* [DOCUMENT SECTION]
The Daily Escape:
(Many Glacier, Glacier National Park, August 2016 – photo by Wrongo)
What’s next for the White House? Many are saying that the collapse of the Republicans’ failed effort to pass Trumpcare demonstrated that the ideological cleavage within the House and Senate Republicans will not be easy to overcome. This could make it more difficult for Trump to get much of his agenda passed in the immediate future.
Trump wants to move on many things, including tax reform and passing a budget, but the biggest challenge facing Republicans is the Debt Ceiling. The clock started ticking on the need to raise the debt limit, because it already expired on March 15th. That was a “soft” deadline, since the Treasury department can fire up a well-used arsenal of “extraordinary” measures to delay a reckoning, meaning that Congress can take until the early fall to enact a debt ceiling increase.
More time may not mean that a solution will be forthcoming, since the main adversaries to increasing the debt ceiling are the same people who helped derail Trumpcare. The House Freedom Caucus and their allies in the Senate have in the past, expressed a willingness to let the country default, rather than increase the level of the Treasury’s debt.
Since they were able to face down Trump on health care, they may well be emboldened to stand up to the president and Congressional leadership again on an issue that is so close to their hard hearts.

* [EXERCISE PROMPT] Which calendar dates, months or seasons are mentioned in the text about Trump's agenda and the debt ceiling, counting the photo caption? List all three in order of appearance.

* [PROVIDED MATERIAL]
First-principles data

Al$_3$B$_2$InP$_6$ [P1], Ge replacing In (Ge$_\text{In}$), 1 of 4 replaced by HSE06 => substitution energy E$_{sub}$ 0.80 eV
CdPb$_5$Se$_6$ [C2/m], (010) facet, film thickness 12.8 Å by HSE06 => ionization energy 5.01 eV
Ca2B2SiO7 [P-421m], Y substituting for Ca, 1 in 8 by DD-r2SCANH => calculated largest eigenvalue gap in the neighborhood of the Fermi level 6.830 eV, calculated energy separation between the highest filled and lowest empty states 2.391 eV, total spin moment m$_s$ of the cell 1 μB, highest spin magnetic moment among all atomic sites 0.298 μB
AlPdTiZn [F$\bar{4}$3m] by HSE06 => electronic DOS in a window of about ±0.4 eV centered on the Fermi energy 0.362 states/eV per atom
Au$_6$Si [P4/mmm], neutral Au monovacancy (V$_\text{Au}$) (site 2 of 3), calculated in a cell of 28 atoms by TM => electronic DOS in a window of about ±0.4 eV centered on the Fermi energy 0.330 states/eV per atom
GePt$_2$Si$_2$ [P2$_1$/m], (010) facet, film thickness 5.4 Å by r2SCAN => work function 4.69 eV
Cu$_4$NaO$_{12}$Te$_2$Tl$_3$ [C2/m], In replacing Tl (In$_\text{Tl}$) (site 2 of 2), 1 of 6 replaced by r2SCAN (remark: not the ground state) => total spin moment m$_s$ of the cell 8 μB, highest spin magnetic moment among all atomic sites 0.660 μB
copper disulfide [R$\bar{3}$m] by r2SCAN+D3(BJ)-ATM => heat of formation -0.24 eV atom⁻¹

r2SCAN+rVV10 predicts that Al3InSTe5 (Cm) (under 3 GPa pressure) has a largest In–ligand distance in the first coordination shell of 2.897 Å and a ΔV/V of -9.390 %.
DFT (r2SCAN) gives GaInZn2MgO6 (Pm) (ε_biax = +1% in the (001) plane) a largest In–ligand distance in the first coordination shell of 2.252 Å and an εzz (z normal to the (001) plane) of -0.840 %.
DFT (PBEsol) predicts that InB3N3P (Amm2) (at 2 GPa) has a largest In–ligand distance in the first coordination shell of 2.202 Å and a ΔV/V of -3.815 %.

* [EXERCISE ANSWER] August 2016; March 15th; the early fall